Lord Glenelg gave another reason, which was, that the Constitutional Act of 1791 had purposely left this subject to be dealt with by the local Legislature of the province. That was the impression which prevailed at that time and up to the year 1840, and which, as I shall presently show, turned out to be an erroneous construction of that Act. The Legislature of Canada, thus prompted by the Colonial Minister to dispose of the question, again entered upon its discussion. I find that subsequent to 1835 Bills again passed through the House of Assembly to which the Legislative Council refused its assent; but in the year 1839 both Houses concurred in a measure vesting those lands, free from any condition whatever, I believe, in the Crown, or, at all events, referring this question to be dealt with by the Imperial Parliament. At that time, the noble Lord, now the leader of this House, was Colonial Minister; and this was the language in which he replied to that proposal:—
"I cannot admit that there exist in this country greater facilities than in Upper Canada for the adjustment of this controversy; on the contrary, the provincial Legislature will bring to the decision of it an extent of accurate information as to the wants and general opinion of society in that country on which Parliament is unavoidably deficient."

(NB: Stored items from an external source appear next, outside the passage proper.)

{"compound": "t-HfO2", "system": "(100) slab, d_slab = 5.3 Å", "method": "PBE", "theoretical lowest direct band-gap energy E_dir [eV]": 2.491, "experiment": "bulk HfO2 (phase not stated): smallest direct gap 5.9 eV"}
{"compound": "monoclinic AlTaO4", "space_group": "C2/m", "system": "(001) slab, d_slab = 12.4 Å", "method": "PBE0@PBE", "theoretical lowest direct band-gap energy E_dir [eV]": 6.577}
{"compound": "rock salt SrS", "system": "(110) slab, d_slab = 10.7 Å", "method": "PBE0@PBE", "theoretical lowest direct band-gap energy E_dir [eV]": 3.644, "experiment": "bulk SrS (NaCl type, Fm-3m): smallest direct gap 4.83 eV (single crystal, 2 K, direct gap at X point)"}
{"compound": "rhombohedral In2AsSb", "space_group": "R3m", "system": "(11-20) slab, d_slab = 8.9 Å", "method": "PBE+D3(BJ)", "theoretical lowest direct band-gap energy E_dir [eV]": 0.818, "experiment": "InAs0.50Sb0.50 (alloy, zinc blende, F-43m): band gap 0.11 eV (film, 5 K, magneto-infrared transmission)"}
{"compound": "zinc blende ZnO", "system": "(110) slab, d_slab = 6.4 Å", "method": "HSE06@PBE", "theoretical lowest direct band-gap energy E_dir [eV]": 3.001, "experiment": "bulk ZnO (zinc blende, F-43m): band gap 3.27 eV"}
{"compound": "Bi3SbTe6", "space_group": "Cm", "system": "sheet, 2 layers", "method": "HSE06@PBE", "theoretical lowest direct band-gap energy E_dir [eV]": 0.798}
{"compound": "BaLa2HfO6", "system": "(001) thin film, with a thickness of about 9 Å, orientation given in the ordered crystal's own axes", "method": "HSE06@PBE", "theoretical lowest direct band-gap energy E_dir [eV]": 4.386}
{"compound": "monoclinic Cd2ZnSSe2", "space_group": "Cm", "system": "(010) slab, d_slab = 8.4 Å", "method": "HSE06@PBE", "theoretical lowest direct band-gap energy E_dir [eV]": 2.428}
{"compound": "chalcopyrite AgInSe2", "space_group": "I-42d", "system": "(110) surface, 13.1 Å film", "method": "HSEsol", "theoretical lowest direct band-gap energy E_dir [eV]": 1.615, "experiment": "bulk AgInSe2 (chalcopyrite, I-42d): band gap 1.2 eV (298 K)"}
{"compound": "trigonal TiSi3C4", "space_group": "P3m1", "method": "PBEsol", "theoretical lowest direct band-gap energy E_dir [eV]": 1.331}
{"compound": "Sn2Pt2S3Se5", "space_group": "Pm", "system": "sheet, 2 layers", "method": "rVV10", "theoretical lowest direct band-gap energy E_dir [eV]": 1.030}
{"compound": "tetragonal GeSe2", "space_group": "I-42d", "system": "(110) slab, d_slab = 8.6 Å", "method": "HSE06@PBE", "theoretical lowest direct band-gap energy E_dir [eV]": 2.448, "experiment": "bulk GeSe2 (P21/c): band gap 2.5 eV (crystalline)"}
Computed values

Calculations on the La-Ag-Au-Ga compound LaAgAuGa2 in P4/nmm, No. 129 with r2SCAN+rVV10 yield a ΔHf of -0.56 eV per atom.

Thus you see that a second time the Colonial Minister refused to advise the British Parliament to deal with this question, and referred it as one proper to be regulated by the local Legislature. Well, upon this second invitation, I find that the two Houses of Legislature did succeed in agreeing to a measure, and passed—I believe mainly owing to the tact and Parlia- mentary management of Lord Sydenham, then Governor General—a Bill which was carried by a very narrow majority in the House of Assembly; a Bill, I must say, giving the Church of England much more favourable terms than could have been expected when you remember the previous course of the House of Assembly on the subject. That Bill came home to this country, and, according to the constitutional provision, was laid on the table of this and the other House of Parliament for thirty days prior to Her Majesty's pleasure being signified with respect to it. In that interval an objection was taken by the Bishop of Exeter, that the Legislature of Upper Canada had exceeded its powers in dealing with this question—that the Constitutional Act of 1791 gave it no power at all, except such as was prospective only. That question was referred to the Judges, and they reported upon it in these words:—
"We are all of opinion that the effect of the 41st section of the Act of 1791 is prospective, and that the powers thereby vested in the Legislative Council and the House of Assembly of either of the provinces cannot be extended to affect lands which have been already appropriated."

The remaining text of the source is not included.